At that time, we were living in the town centre, so getting rid of the old—and, one might suppose, perfectly fine TV and digi-box—wasn’t the queuing-at-the-local-tip hassle it might have been. All we had to do was take them down to the secure, locked garage attached to our secure, locked block of flats, put them next to our secure parking space, and in an hour or so, someone stole them. Problem solved. (This was how we got rid of most of our junk, rather than take it down to the tip.)

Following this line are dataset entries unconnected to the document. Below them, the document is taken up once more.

# Approximate values from a learned model for materials that may not exist (not first-principles results)

With ML-r2SCAN, we obtain for Pd7Cu4Cr9Se3S22 (P-42m, No. 111) a reflectance at 650 nm of 37 %.
With ML-r2SCAN, we obtain for Pd6NiGa2Ge (C2/m, No. 12) a reflectance at 650 nm of 60 %.
Calculations on TiZrCS (P63mc, No. 186) with ML-r2SCAN yield a reflectance at 650 nm of 49 %.
Calculations on Sn4Co4Be3MnBa3 (P-3, No. 147) with ML-r2SCAN yield a reflectance at 650 nm of 47 %.
With ML-r2SCAN, we obtain for Al6Zn3SiSn2 (P21/m, No. 11) a reflectance at 650 nm of 78 %.
With ML-r2SCAN, we obtain for Zn16Fe12GeAu3 (P4/mmm) a reflectance at 650 nm of 61 %.
Calculations on In4Sr3Ba (P4/mmm, No. 123) with ML-r2SCAN yield a reflectance at 650 nm of 63 %.
Calculations on MgSc5S6 (C2/m, No. 12) with ML-r2SCAN yield a reflectance at 650 nm of 75 %.
Calculations on ZrCa2Sb6As3 (I4/mmm, No. 139) with ML-r2SCAN+rVV10 yield a reflectance at 650 nm of 65 %.
With ML-r2SCAN+rVV10, we obtain for Y6NTe5 (P-3m1, No. 164) a reflectance at 650 nm of 31 %.
With ML-r2SCAN, we obtain for Co2La35Ge21N8 (P-6m2, No. 187) a reflectance at 650 nm of 44 %.
Calculations on La3Zn2Sn (Cm) with ML-r2SCAN yield a reflectance at 650 nm of 56 %.
With ML-r2SCAN, we obtain for Y4Mg12Al8SbPt3 (Cm, No. 8) a reflectance at 650 nm of 60 %.
With ML-r2SCAN, we obtain for MgAg2Pd6 (Fmmm, No. 69) a reflectance at 650 nm of 64 %.
Calculations on Hf2CuAu3 (P4mm) with ML-r2SCAN yield a reflectance at 650 nm of 47 %.
Calculations on Ti5Ga2B4Ru5W4 (Pmmn) with ML-r2SCAN yield a reflectance at 650 nm of 56 %.
Calculations on Pr6Bi3Zn2Te (C2/m) with ML-r2SCAN+rVV10 yield a reflectance at 650 nm of 39 %.
With ML-r2SCAN, we obtain for Pd2Ca2Sb (C2/c, No. 15) a reflectance at 650 nm of 49 %.
Calculations on Ru4Sn3Ga10Pr15 (I4mm, No. 107) with ML-r2SCAN yield a reflectance at 650 nm of 53 %.
Calculations on Y2Ni4RuGa3 (P-4m2) with ML-r2SCAN yield a reflectance at 650 nm of 61 %.
Calculations on TaTi3 (Cmcm, No. 63) with ML-r2SCAN yield a reflectance at 650 nm of 56 %.
With ML-r2SCAN, we obtain for Cu4GeC2As (P-6m2, No. 187) a reflectance at 650 nm of 58 %.
With ML-r2SCAN, we obtain for Ga4CuPdMg2 (Amm2, No. 38) a reflectance at 650 nm of 62 %.
With ML-r2SCAN, we obtain for Pt8Ba3K (R3m, No. 160) a reflectance at 650 nm of 59 %.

A fitted model's guesses for possibly hypothetical materials (not calculations):

formula & symmetry & system & theory & remark & result \\
\hline
junction between In0.3125Ga0.6875As and Al0.125Ga0.875As0.8125P0.1875, (110) orientation, at the in-plane lattice constant of InP & - & - & ML-HSE06 + SOC & this method failed a lab check & E_v(In0.3125Ga0.6875As) - E_v(Al0.125Ga0.875As0.8125P0.1875) 0.03 eV \\
Y5Si3 on ZnO(10-10) & - & - & ML-DFT (r2SCAN) & - & specific interfacial energy -3.86 J m⁻² \\
GaH2TaO4·H2O & P2_1/m, no. 11 & (10-1)-oriented surface, from the bulk band edges & ML-hybrid DFT (HSE06) & - & ionisation energy 7.18 eV \\
dipotassium tetrathionate (KS2O3) & Cc, no. 9 & In interstitial defect (In_{i}) & ML-DD-RSH-CAM & further charges may be stable & (0/-) CTL above the VBM 5.00 eV \\
SnNa2GeS4 & P-1, no. 2 & (100)-oriented surface & ML-DFT (r2SCAN) & - & ionisation energy 5.21 eV \\
Pt3Sn(111)/BaO(110) (rock salt type) stack & - & - & ML-r2SCAN+rVV10 with HSE06 band edges & - & Schottky barrier height for electrons 1.20 eV \\
P4/mmm FeNi(001) on P21/c HfO2(10-1) & - & - & ML-r2SCAN+rVV10 with HSE06 band edges & this method failed a lab check & Schottky barrier height for electrons 1.77 eV \\
Ibam SiSe2(110) on top of I4/mmm Sr4As2O(001) & - & - & ML-r2SCAN+rVV10 with HSE06 band edges & - & E_v(SiSe2) - E_v(Sr4As2O) -2.18 eV \\
Zn3YP4O12 & P-1, no. 2 & - & ML-r2SCAN+U & - & incompressibility 63 GPa \\
Au4Cu15Ge & P4/mmm, no. 123 & (201)-oriented surface & ML-RPBE & - & O adsorption energy (RPBE) 0.86 eV \\
junction between In0.0625Ga0.9375Sb and MgS0.125Se0.3125Te0.5625, (001) orientation, at the in-plane lattice constant of GaSb & - & - & ML-HSE06 + SOC & this method failed a lab check & E_c(MgS0.125Se0.3125Te0.5625) - E_c(In0.0625Ga0.9375Sb) 0.62 eV \\
Au4AgMg5 & P4/mmm, no. 123 & - & ML-DFT (r2SCAN) & - & plasma frequency ω_p 8.12 eV \\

# Machine-learning estimates for real and hypothetical materials (not first-principles results)

Formula, Space group, Theory, Absorptive part of the interband relative permittivity at 1 eV
Ti3Bi12Pd4Au, I4mm, ML-r²SCAN+rVV10, 48.6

Q: What does ML-r2SCAN give for YZn on 3C-SiC(001)?
A: The interfacial energy γ is 1.42 J m-2.

Task: estimate the ML-r2SCAN with HSE06 band edges result for scandium on the copper site in chalcopyrite CuBS2 (optimal growth conditions for forming the defect) (remark: further charges may be stable).
Answer: E_form (EF at midgap) 4.41 eV

Q: What does ML-r2SCAN give for monoclinic ordered Ba0.5Sr0.5O2 [Pc]?
A: The hole effective mass is 4.0 m₀.

Task: estimate the ML-r2SCAN result for non-crystalline Fe-B-P (19 at.% B and 17 at.% P, balance Fe) (remark: a learned potential made the glass; the modulus is about 15% above a fully relaxed glass's).
Answer: elastic modulus 172 GPa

Task: estimate the ML-DFT (PBEsol) result for the (10$\bar{1}$4) face of InFe$_{5}$Pd$_{6}$Pt$_{4}$ (space group R$\bar{3}$).
Answer: surface energy γ 1.98 J m⁻²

Formula	Method	Remark	Result
AgSbO3/NaNbO3 on Sr0.5Pb0.5SnO3(001)	an ML model of a dielectric-dependent hybrid+SOC	this method failed a lab check	conduction-band edge of NaNbO₃ above that of AgSbO₃ 1.6 eV
PbTiO3/Na0.5Ag0.5SbO3 on LaAl0.5Ga0.5O3(001)	an ML model of a dielectric-dependent hybrid+SOC	this method failed a lab check	conduction-band edge of Na₀.₅Ag₀.₅SbO₃ above that of PbTiO₃ -1.4 eV
Sr0.5Ca0.5Zr0.5Ti0.5O3/AgSbO3 on GdScO3(001)	an ML model of a dielectric-dependent hybrid+SOC	this method failed a lab check	conduction-band edge of AgSbO₃ above that of Sr₀.₅Ca₀.₅Zr₀.₅Ti₀.₅O₃ -2.8 eV
LaSc₀.₇₅Al₀.₂₅O₃/Ba₀.₅Sr₀.₅Hf₀.₂₅Ti₀.₇₅O₃ heterostructure, coherently strained to (001)-oriented NdScO₃	an ML model of a dielectric-dependent hybrid+SOC	this method failed a lab check	conduction-band edge of Ba₀.₅Sr₀.₅Hf₀.₂₅Ti₀.₇₅O₃ above that of LaAl₀.₂₅Sc₀.₇₅O₃ -2.7 eV
PbTiO3/Sr0.5Pb0.5ZrO3 on PrScO3(001)	an ML model of a dielectric-dependent hybrid+SOC	this method failed a lab check	conduction-band edge of Sr₀.₅Pb₀.₅ZrO₃ above that of PbTiO₃ 1.7 eV
Ca₀.₅Ba₀.₅TiO₃/BaTiO₃ heterostructure, coherently strained to (001)-oriented SrTiO₃	an ML model of a dielectric-dependent hybrid+SOC	this method failed a lab check	conduction-band edge of BaTiO₃ above that of Ba₀.₅Ca₀.₅TiO₃ -0.1 eV
β-In₀.₅Al₀.₅GaO₃/β-Ga₁.₇₅Al₀.₂₅O₃ heterostructure, coherently strained to (2̄01)-oriented β-Ga₂O₃	an ML model of a dielectric-dependent hybrid+SOC	this method failed a lab check	conduction-band edge of β-Al₀.₂₅Ga₁.₇₅O₃ above that of β-Al₀.₅In₀.₅GaO₃ 0.1 eV
Y0.5Bi0.5ScO3/KTaO3 on SrZr0.25Ti0.75O3(001)	an ML model of a dielectric-dependent hybrid+SOC	this method failed a lab check	conduction-band edge of KTaO₃ above that of Y₀.₅Bi₀.₅ScO₃ -1.4 eV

Estimates, from a fitted model

ML-estimated band gap energy [eV]:
Sr2TeH6 | 2.8
Cu0.63Al1.37Se1.9 (#122) | 2.8
MnCr2NO5 | 1.9
BaTbCuSe2.7S0.3 (#63) | 1.9
Cu2GaCdS4 | 2.0
SnY2Ba6Se11 | 2.0
V6.6Ni2.4O8 | 0.16
Cl4CsGeI | 3.2
ZnSrSiS4 | 4.1
Na3Mn3ReO11 | 1.4
AsO2F | 4.8
Sr2MgGe2S6O | 3.5
Ti2Ba5O9 | 4.2
TlSeI3 | 1.3
Gd4S3O4 | 2.6
Ge0.21Te0.2Pb0.8Se0.79 | 0.36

Estimates, from a fitted model

# ML-estimated unit-cell parameter c [Å]; ML-estimated bulk modulus [GPa]; ML-estimated formation enthalpy [eV/atom]; ML-estimated nanoindentation hardness [HV]; ML-estimated Debye temperature [K]
Co$_{4}$Zr$_{2}$As$_{3}$ [P$\bar{6}$2m], 4.15 160 -0.70 884 386
Al$_{6}$Tb$_{2}$Ge$_{4}$S [R$\bar{3}$m], 29.9 75 -0.57 409 332
CeAuSe [P63/mmc], 10.3 73 -1.40 306 202
Co$_{0.3}$Fe$_{3}$Sn$_{0.7}$ [P6$_{3}$/mmc], 5.6 130 -0.02 446 330
AuYbBa$_{3}$O$_{6}$ [R$\bar{3}$c], 11.8 100 -2.66 596 287
GaCoTb$_{3}$Se$_{7}$ [P6$_{3}$], 5.8 60 -1.50 413 236
RhGdN$_{4}$ [I4$_{1}$/amd], 7.6 180 -0.41 1217 436
TaCsO$_{2}$ [P6$_{3}$/mmc], 12.6 120 -2.28 884 302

Output of a DFT surrogate for possibly hypothetical materials (not first-principles results):

Formula & Space group & Theory & Volume per atom [Å³/atom] \\
\hline
TaRh6P4 & P-6, hexagonal & ML-r²SCAN+rVV10 & 13.7 \\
- LaBiS3 [P2_1/m]: ML-HSE06 hybrid DFT clamped-ion dielectric permittivity ε(∞) 9
- Al3GaLa3 [C2/m]: ML-r2SCAN meta-GGA Drude plasma frequency 1.9 eV
- ScSiTe3 [P-31m], antimony on the tellurium site (Sb_Te), at the allowed chemical potentials that minimize its formation energy: ML-r2SCAN+rVV10 with HSE06 band edges (remark: further charges may be stable) formation energy with the Fermi level at midgap 1.5 eV
- Co5SbP6O24 [R3]: ML-r2SCAN+U formation energy from the elements -2.0 eV/atom
- HfLiRbO3 [Cmcm]: ML-r2SCAN meta-GGA estimated energy band gap 4.8 eV
- In2Si2P2SeS [I-42d], (110) surface plane: ML-RPBE RPBE ΔE_ads(*H) -0.1 eV
- ULaCa2O6 [P3m1], oxygen self-interstitial (O_i): ML-r2SCAN with HSE06 band edges (remark: further charges may be stable) trap level E_t − E_v (0/+) 0.7 eV
- In2BeSc2Ge7N14 [P-4]: ML-r2SCAN meta-GGA formation energy from the elements -0.5 eV/atom
- WB2 on BP(110): ML-r2SCAN meta-GGA areal energy density of the interface 2.4 J/m²
- titanium orthosilicate (TiSiO4) [Cmmm], neutral silicon vacancy (V_Si), at the Si-rich extreme: ML-r2SCAN meta-GGA defect formation energy 12.8 eV
- melt-quenched amorphous AlSiPOxNy (Al:Si:P = 61:21:18, O:N = 41:59): ML-r2SCAN meta-GGA (remark: a learned potential made the glass) static dielectric constant 9
- 1L MoSSe (Se side down) in contact with gold(111): ML-r2SCAN+rVV10 W_ad (unrelaxed) 0.6 J/m²
- tetragonal V8N(100)/cubic strontium sulfide (100) contact: ML-r2SCAN+rVV10 with HSE06 band edges (remark: this method failed a lab check) n-type barrier height 0.2 eV
- amorphous Al67Mg16Zr12Si5 oxide: ML-r2SCAN+rVV10 (remark: a learned potential made the glass) density (d) 3.4 g/cc
- amorphous Si76B14Li10 oxide: ML-r2SCAN+rVV10 (remark: a learned potential made the glass) formation energy per atom (E_form) -2.9 eV/atom
- rutile-type iridium oxide (110)/trigonal hafnium disulfide (0001) interface, lattice match 2: ML-r2SCAN+rVV10 (remark: this method failed a lab check) work per unit area to separate the interface into two free surfaces 0.4 J/m²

Properties predicted by machine learning for real and hypothetical materials (not calculations):

ML-r²SCAN gives Sr6CaTi(BO3)6 (R-3) a mean linear thermal expansion at 300 K of 12.0 ppm/K.
ML-r2SCAN, quasi-harmonic to first order gives Sr6Yb2Al4O15 (C2, no. 5) a mean linear thermal expansion at 300 K by r2SCAN of 9.1 10⁻⁶/K.
ML-r²SCAN predicts that Ba2NiO3 (C2/c, no. 15) has a mean linear thermal expansion at 300 K of 14.3 ppm/K.
ML-r2SCAN+rVV10, quasi-harmonic to first order predicts that VGaSe (R-3m) has a mean linear thermal expansion at 300 K by r2SCAN of 13.3 10⁻⁶/K.
ML-r2SCAN, quasi-harmonic to first order predicts that LaScGe2O7 (C2/m, no. 12) has a mean linear thermal expansion at 300 K by r2SCAN of 3.5 10⁻⁶/K.
ML-r²SCAN gives ScBe3Ge3PN6 (Fm-3m, no. 225) a mean linear thermal expansion at 300 K of 6.3 ppm/K.
ML-r²SCAN predicts that Mn6Co6P2PtRh (Pmmn) has a mean linear thermal expansion at 300 K of 11.5 ppm/K.
ML-r2SCAN, quasi-harmonic to first order gives SnOAs (P4/mmm) a mean linear thermal expansion at 300 K by r2SCAN of 16.8 10⁻⁶/K.
ML-r2SCAN, quasi-harmonic to first order predicts that Y2InTe4 (Fd-3m, no. 227) has a mean linear thermal expansion at 300 K by r2SCAN of 12.0 10⁻⁶/K.
ML-r2SCAN, quasi-harmonic to first order predicts that Al3CuSiB3 (Cmcm, no. 63) has a mean linear thermal expansion at 300 K by r2SCAN of 10.1 10⁻⁶/K.
ML-r2SCAN, quasi-harmonic to first order gives Li3Ti4SbO12 (R3, no. 146) a mean linear thermal expansion at 300 K by r2SCAN of 10.5 10⁻⁶/K.
ML-r²SCAN predicts that LaAl2Pd (Cmcm) has a mean linear thermal expansion at 300 K of 11.3 ppm/K.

LaNi2Al5 [Immm]
functional: ML-r2SCAN
estimated band-gap energy: 0.0 eV

CaSeO₃ [Pnma, orthorhombic], Se vacancy (VSe)
functional: ML-r²SCAN with HSE06 band edges
remark: further charges may be stable
charge-state transition level (0/-1) referenced to the VBM: 2.7 eV

Ba₃CaAu₂N [Cmmm, orthorhombic], (010)-oriented surface
functional: an ML model of the study of adsorption in HSE06+D4 (starting from r²SCAN's structures)
HSE06-D4 E_ad of H: -0.7 eV

MgTi₂VO₆ [R3, rhombohedral]
functional: ML-HSE06
estimated band-gap energy: 1.7 eV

# Learned estimates of DFT results for possibly hypothetical materials (not first-principles results)

Compound & Space group & Functional & λ × ρ$_0$ [×10⁻¹⁶ Ω m²] \\
\hline
NbZnSi (niobium zinc silicide) & #129 & ML-DFT (r2SCAN) & 15.6 \\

Seven years later (that would be yesterday) we finally got tired of squinting at the telly and decided we needed something bigger, so we went out and bought a 32-inch model. We had thought about getting a new digi-box, as well, figuring that they might have benefited from improved technology over the intervening years. Turns out, they had: digi-boxes are, apparently, all but redundant now. The telly itself does everything the digi-box used to do, and more. The only thing it does not do is record programs, but the inclusion of Freeview, iPlayer, YouTube, Channel 4, etc., as well as the ability to watch shows that have already played, or are yet to play (“press RED now to view ALL episodes” while I am watching the first instalment of a 4-part series), means you really don’t need to record anything to save it for later.
So, life has become simpler and, uncharacteristically, better: two devices are now one, the screen is that much bigger, handy features are still being discovered, the TV boots up in three seconds (I counted; the other one took 45 seconds to boot up—I counted) and we only need a single remote.
Everything would be grand if I could get rid of the old TV and digi-box by just putting them out by my parking space.